**Problem**. Would you please copy the part of the material below that opens with the line containing "Answer: magnetization M 0.65 μB/atom" and closes with the line containing "Q: What does DFT (PBE) give for PrZr3F15"? Copy it exactly, and only it.
#####
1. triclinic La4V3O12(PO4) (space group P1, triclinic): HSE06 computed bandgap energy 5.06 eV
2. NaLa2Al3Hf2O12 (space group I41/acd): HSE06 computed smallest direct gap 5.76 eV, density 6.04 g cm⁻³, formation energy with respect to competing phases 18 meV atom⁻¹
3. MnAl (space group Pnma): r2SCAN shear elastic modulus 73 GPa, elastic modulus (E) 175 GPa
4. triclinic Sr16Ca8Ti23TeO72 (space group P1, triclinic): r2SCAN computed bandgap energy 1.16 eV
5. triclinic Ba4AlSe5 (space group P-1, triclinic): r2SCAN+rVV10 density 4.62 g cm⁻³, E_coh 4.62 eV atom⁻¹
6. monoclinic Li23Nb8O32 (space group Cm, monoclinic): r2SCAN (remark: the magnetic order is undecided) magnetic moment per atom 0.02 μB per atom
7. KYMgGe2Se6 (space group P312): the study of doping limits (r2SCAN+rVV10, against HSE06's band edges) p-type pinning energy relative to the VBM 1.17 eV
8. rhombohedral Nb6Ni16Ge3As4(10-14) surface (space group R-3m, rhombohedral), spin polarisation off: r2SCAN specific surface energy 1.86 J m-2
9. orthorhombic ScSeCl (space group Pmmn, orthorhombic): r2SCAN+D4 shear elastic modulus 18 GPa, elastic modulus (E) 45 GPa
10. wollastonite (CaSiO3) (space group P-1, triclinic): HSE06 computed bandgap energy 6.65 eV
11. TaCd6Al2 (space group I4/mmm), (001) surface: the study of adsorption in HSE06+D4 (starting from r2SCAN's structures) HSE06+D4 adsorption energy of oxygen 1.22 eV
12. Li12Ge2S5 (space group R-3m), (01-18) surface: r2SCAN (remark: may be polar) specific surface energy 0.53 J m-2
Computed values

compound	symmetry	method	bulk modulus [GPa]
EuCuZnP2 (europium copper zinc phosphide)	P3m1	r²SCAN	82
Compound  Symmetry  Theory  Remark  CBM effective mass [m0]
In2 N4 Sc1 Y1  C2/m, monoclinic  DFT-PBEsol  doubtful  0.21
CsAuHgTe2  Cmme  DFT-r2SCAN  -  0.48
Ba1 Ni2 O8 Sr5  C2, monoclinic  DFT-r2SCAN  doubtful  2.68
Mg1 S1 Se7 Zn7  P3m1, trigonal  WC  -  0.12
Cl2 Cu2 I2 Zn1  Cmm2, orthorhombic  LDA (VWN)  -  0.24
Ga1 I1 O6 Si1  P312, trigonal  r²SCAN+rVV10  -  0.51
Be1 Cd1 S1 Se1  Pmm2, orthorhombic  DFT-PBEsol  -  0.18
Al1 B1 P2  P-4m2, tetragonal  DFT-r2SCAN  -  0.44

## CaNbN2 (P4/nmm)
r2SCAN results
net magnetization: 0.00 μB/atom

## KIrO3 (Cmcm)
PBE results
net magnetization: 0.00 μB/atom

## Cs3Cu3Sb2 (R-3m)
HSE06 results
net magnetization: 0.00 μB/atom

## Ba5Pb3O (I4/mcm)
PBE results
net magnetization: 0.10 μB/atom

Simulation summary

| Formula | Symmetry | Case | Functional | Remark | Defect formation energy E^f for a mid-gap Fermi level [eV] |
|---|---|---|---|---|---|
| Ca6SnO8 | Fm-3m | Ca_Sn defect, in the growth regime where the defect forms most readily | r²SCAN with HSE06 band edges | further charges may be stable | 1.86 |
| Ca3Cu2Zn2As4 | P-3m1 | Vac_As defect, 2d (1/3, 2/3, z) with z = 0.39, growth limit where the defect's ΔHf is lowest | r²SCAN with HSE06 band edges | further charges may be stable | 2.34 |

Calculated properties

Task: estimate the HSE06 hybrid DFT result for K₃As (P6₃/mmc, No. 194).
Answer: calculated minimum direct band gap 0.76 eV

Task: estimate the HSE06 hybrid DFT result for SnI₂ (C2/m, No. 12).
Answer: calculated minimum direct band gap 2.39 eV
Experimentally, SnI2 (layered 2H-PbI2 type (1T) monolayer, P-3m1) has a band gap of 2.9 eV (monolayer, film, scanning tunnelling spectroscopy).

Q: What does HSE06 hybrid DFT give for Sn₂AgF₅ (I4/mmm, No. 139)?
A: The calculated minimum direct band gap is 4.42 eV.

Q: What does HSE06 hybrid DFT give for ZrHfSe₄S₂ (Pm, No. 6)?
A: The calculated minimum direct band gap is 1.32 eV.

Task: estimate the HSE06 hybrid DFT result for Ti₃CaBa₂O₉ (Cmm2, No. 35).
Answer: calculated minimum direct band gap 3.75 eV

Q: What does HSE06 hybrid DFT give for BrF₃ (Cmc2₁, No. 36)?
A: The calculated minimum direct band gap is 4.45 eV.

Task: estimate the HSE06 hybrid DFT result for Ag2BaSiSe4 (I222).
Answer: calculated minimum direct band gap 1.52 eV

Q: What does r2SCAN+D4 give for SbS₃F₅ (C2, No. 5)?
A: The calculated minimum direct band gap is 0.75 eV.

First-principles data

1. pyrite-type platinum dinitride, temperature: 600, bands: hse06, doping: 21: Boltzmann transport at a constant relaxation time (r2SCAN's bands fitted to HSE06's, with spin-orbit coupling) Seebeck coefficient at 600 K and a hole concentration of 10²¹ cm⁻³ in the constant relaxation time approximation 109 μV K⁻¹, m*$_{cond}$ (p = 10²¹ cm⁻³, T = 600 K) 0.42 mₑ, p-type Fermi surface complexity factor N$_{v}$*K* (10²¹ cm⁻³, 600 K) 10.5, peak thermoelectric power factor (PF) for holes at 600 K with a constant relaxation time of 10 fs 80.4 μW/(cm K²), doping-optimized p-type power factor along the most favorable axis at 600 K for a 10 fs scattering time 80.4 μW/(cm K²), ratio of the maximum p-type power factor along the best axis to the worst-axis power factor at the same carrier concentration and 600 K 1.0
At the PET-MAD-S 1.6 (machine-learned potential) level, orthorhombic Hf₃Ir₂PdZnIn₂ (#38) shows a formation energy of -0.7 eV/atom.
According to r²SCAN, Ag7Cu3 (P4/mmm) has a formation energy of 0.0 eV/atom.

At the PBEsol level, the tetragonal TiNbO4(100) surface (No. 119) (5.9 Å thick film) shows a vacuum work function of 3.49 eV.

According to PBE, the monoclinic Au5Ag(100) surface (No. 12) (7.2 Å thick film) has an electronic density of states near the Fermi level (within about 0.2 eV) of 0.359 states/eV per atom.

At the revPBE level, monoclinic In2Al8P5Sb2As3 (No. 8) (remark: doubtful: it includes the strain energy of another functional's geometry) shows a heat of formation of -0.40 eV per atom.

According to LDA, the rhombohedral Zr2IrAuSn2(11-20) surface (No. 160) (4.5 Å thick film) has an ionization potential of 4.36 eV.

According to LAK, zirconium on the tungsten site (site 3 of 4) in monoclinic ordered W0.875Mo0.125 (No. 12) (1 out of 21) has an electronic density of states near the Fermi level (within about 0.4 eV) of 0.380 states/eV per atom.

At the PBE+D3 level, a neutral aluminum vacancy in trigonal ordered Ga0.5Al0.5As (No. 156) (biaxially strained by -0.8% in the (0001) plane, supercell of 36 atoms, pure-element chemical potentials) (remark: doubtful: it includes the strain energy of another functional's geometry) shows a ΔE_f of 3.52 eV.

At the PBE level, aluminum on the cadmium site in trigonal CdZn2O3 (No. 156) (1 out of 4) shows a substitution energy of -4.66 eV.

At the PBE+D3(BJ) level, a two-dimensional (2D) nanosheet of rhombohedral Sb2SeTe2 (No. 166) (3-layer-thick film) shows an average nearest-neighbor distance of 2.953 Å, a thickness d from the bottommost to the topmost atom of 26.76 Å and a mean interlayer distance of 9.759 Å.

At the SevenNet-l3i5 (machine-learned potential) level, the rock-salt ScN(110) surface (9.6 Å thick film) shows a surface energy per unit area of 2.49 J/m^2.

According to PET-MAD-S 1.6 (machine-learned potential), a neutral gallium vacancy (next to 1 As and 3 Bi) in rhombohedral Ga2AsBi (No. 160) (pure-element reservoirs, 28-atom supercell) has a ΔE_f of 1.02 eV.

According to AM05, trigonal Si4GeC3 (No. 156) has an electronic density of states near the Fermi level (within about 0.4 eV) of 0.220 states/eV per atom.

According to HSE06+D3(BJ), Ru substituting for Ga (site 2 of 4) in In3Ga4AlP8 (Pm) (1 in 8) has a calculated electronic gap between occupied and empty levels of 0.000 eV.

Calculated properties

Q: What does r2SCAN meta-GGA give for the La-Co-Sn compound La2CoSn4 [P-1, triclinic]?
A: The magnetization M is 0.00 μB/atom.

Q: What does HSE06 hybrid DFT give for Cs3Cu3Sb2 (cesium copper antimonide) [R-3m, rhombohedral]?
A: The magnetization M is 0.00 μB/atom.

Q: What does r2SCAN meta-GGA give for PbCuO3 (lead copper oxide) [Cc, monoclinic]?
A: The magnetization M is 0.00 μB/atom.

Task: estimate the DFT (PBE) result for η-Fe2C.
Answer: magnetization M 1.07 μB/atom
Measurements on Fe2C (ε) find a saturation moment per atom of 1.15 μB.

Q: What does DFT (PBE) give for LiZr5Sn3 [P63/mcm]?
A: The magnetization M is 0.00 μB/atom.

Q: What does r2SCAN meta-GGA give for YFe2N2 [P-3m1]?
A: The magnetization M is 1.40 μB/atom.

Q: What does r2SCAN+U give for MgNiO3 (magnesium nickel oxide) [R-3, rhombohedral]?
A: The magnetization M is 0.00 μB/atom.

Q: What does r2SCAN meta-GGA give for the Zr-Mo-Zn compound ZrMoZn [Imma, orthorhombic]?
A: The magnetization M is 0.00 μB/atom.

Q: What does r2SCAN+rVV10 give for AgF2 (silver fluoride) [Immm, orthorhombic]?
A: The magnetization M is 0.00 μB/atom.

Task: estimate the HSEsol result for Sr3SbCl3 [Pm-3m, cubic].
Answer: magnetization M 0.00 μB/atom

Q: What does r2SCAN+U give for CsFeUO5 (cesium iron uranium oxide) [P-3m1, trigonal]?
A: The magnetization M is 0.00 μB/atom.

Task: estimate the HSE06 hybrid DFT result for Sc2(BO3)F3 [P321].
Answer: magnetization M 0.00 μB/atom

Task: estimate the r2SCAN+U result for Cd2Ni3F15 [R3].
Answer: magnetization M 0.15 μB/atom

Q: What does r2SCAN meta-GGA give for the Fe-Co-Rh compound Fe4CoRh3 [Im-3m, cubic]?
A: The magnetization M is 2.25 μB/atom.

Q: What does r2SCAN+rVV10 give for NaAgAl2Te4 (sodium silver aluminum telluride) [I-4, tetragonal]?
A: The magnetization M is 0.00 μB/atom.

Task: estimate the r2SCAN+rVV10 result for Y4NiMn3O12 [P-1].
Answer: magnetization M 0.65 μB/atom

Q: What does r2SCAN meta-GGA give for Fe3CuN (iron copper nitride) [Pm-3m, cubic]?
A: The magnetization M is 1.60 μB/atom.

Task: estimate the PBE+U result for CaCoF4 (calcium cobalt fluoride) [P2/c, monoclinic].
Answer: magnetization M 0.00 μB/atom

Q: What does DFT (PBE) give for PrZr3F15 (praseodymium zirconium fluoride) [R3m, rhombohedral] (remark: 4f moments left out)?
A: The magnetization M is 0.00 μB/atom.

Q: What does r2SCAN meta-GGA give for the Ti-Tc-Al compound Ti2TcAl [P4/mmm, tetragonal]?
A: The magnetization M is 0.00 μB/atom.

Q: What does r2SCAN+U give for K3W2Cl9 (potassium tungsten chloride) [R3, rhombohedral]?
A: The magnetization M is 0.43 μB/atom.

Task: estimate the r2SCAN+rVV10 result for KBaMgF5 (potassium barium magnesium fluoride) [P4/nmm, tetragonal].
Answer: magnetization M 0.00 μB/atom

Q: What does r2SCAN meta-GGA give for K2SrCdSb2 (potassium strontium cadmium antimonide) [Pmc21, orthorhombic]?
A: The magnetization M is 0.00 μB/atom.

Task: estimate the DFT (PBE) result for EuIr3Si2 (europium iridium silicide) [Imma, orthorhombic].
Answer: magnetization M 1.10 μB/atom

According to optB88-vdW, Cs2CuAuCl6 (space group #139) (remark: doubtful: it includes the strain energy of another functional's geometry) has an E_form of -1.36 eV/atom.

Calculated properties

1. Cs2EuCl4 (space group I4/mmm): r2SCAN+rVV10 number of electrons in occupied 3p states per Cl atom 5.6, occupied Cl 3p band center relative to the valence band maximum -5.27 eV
#####
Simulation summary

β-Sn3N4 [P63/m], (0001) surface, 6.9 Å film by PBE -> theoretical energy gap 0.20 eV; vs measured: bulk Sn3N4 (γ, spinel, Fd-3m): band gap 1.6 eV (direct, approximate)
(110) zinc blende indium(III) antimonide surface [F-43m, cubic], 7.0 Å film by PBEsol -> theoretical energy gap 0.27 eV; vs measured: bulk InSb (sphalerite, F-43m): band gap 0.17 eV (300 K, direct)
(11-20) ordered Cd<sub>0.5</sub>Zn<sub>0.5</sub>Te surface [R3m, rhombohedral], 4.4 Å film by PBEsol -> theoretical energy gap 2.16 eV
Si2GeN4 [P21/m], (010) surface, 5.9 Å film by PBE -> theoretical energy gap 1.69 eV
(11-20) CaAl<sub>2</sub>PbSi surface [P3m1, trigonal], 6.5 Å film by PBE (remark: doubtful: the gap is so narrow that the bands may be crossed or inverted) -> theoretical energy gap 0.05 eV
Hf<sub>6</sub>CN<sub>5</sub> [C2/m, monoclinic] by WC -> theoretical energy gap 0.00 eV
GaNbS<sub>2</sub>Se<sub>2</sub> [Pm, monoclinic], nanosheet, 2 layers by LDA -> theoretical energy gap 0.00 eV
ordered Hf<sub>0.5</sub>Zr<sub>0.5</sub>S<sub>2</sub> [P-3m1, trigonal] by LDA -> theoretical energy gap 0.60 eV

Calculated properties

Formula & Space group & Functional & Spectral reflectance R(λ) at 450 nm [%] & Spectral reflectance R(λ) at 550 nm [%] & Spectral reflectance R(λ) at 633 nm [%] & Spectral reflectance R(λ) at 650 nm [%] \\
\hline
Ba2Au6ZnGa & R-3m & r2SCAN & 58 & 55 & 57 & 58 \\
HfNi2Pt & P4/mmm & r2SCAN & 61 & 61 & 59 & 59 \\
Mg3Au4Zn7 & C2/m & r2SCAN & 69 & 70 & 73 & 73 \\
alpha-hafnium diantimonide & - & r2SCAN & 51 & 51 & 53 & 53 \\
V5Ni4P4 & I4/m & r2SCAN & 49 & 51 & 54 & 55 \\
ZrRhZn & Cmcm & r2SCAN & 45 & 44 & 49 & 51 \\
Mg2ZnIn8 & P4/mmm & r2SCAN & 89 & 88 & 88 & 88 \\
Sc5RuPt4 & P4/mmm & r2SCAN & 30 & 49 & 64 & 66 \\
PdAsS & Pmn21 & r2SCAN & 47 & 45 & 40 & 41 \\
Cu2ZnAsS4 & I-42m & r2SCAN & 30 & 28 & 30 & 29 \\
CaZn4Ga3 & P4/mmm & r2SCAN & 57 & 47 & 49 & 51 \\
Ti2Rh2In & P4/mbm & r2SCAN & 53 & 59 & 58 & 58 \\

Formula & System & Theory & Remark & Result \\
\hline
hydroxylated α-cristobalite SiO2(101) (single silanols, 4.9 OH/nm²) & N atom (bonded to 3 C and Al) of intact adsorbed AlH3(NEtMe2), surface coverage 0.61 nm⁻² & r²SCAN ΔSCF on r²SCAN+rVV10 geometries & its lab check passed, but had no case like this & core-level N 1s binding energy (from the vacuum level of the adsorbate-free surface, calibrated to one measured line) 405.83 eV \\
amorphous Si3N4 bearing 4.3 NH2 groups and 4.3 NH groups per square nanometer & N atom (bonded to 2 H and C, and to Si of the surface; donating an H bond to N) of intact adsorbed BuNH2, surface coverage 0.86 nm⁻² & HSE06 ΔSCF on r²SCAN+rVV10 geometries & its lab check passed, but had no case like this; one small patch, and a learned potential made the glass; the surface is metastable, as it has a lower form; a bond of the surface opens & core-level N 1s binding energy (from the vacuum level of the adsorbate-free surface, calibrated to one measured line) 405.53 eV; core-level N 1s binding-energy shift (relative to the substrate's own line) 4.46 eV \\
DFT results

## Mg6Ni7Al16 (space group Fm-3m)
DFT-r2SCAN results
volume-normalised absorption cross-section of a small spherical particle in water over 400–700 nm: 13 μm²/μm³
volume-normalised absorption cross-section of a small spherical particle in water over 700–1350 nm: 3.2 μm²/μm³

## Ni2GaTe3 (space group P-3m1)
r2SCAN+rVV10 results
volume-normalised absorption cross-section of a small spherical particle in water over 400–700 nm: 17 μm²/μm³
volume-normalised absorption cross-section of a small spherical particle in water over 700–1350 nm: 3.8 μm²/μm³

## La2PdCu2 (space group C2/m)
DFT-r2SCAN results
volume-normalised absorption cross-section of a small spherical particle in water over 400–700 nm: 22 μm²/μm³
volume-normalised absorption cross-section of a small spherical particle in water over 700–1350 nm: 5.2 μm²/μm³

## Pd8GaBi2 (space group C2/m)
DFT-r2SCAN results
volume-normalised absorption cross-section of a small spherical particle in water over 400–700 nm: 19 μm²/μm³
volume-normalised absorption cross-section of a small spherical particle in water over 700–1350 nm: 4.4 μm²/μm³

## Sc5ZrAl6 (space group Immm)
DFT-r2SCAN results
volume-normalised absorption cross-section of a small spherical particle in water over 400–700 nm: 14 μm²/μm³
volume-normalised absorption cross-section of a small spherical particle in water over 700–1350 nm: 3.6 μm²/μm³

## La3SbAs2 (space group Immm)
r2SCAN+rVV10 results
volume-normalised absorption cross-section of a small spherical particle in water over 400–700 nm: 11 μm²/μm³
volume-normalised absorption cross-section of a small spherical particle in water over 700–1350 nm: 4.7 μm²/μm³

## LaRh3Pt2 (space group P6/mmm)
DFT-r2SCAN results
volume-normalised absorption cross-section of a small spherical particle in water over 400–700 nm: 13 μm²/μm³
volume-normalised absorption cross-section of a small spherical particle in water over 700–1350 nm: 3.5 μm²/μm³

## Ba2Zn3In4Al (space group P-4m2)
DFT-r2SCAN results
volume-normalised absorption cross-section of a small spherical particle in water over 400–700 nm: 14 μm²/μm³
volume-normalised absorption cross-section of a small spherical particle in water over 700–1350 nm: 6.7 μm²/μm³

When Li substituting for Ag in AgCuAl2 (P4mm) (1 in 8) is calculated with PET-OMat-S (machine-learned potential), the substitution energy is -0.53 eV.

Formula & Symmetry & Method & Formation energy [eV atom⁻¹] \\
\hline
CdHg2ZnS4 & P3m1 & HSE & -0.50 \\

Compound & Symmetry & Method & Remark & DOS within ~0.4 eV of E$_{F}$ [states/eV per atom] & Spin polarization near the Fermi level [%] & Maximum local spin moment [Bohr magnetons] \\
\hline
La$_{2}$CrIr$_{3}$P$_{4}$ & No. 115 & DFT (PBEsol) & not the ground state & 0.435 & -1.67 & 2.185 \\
#####
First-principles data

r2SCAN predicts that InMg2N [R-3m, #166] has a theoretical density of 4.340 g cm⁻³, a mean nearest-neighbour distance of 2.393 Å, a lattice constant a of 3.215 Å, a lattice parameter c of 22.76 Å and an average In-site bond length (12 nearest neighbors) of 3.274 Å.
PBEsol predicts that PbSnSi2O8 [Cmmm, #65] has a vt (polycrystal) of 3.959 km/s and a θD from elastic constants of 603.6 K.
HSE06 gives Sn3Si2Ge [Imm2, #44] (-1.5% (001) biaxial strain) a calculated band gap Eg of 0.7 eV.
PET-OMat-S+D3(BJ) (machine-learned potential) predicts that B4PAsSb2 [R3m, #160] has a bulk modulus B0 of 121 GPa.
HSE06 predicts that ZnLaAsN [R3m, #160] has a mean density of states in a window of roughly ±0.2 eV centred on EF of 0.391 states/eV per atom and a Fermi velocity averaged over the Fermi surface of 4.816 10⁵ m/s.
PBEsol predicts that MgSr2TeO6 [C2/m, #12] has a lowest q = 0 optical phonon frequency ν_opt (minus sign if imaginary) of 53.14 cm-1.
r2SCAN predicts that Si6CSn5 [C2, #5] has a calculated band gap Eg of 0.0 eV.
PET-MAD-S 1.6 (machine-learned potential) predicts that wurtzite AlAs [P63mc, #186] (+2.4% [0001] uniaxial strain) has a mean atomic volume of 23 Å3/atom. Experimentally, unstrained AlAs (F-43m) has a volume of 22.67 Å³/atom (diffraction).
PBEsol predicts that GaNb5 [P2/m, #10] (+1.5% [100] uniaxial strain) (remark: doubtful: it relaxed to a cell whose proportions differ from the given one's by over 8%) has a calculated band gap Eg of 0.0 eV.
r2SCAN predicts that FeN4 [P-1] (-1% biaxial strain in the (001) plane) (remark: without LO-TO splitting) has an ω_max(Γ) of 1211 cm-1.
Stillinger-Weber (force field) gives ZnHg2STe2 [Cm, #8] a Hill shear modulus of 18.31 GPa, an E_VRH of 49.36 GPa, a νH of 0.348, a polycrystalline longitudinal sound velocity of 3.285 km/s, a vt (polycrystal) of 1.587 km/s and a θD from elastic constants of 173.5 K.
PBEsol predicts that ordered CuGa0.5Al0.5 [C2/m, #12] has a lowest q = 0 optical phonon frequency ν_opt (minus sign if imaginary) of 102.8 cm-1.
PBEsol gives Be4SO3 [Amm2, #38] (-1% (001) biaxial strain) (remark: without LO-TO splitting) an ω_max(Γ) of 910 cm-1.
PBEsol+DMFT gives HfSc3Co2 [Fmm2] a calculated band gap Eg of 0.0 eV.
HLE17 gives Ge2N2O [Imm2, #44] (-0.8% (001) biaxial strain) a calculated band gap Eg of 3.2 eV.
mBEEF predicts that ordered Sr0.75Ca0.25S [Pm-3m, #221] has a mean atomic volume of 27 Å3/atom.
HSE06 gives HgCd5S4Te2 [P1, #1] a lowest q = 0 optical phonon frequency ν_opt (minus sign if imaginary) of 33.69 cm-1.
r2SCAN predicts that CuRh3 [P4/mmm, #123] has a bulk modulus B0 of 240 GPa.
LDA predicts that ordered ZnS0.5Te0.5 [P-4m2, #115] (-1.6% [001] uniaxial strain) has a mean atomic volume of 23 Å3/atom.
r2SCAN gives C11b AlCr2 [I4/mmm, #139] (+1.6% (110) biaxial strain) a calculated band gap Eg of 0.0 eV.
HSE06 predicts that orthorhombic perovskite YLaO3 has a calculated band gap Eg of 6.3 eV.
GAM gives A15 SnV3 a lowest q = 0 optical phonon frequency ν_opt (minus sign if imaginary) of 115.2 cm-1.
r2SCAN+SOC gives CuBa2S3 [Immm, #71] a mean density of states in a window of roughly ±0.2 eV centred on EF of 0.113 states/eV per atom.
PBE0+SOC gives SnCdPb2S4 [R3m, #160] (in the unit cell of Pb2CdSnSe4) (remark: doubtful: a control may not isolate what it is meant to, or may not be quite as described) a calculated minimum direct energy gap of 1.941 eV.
#####
**Solution for this task**.
Answer: magnetization M 0.65 μB/atom

Q: What does r2SCAN meta-GGA give for Fe3CuN (iron copper nitride) [Pm-3m, cubic]?
A: The magnetization M is 1.60 μB/atom.

Task: estimate the PBE+U result for CaCoF4 (calcium cobalt fluoride) [P2/c, monoclinic].
Answer: magnetization M 0.00 μB/atom

Q: What does DFT (PBE) give for PrZr3F15 (praseodymium zirconium fluoride) [R3m, rhombohedral] (remark: 4f moments left out)?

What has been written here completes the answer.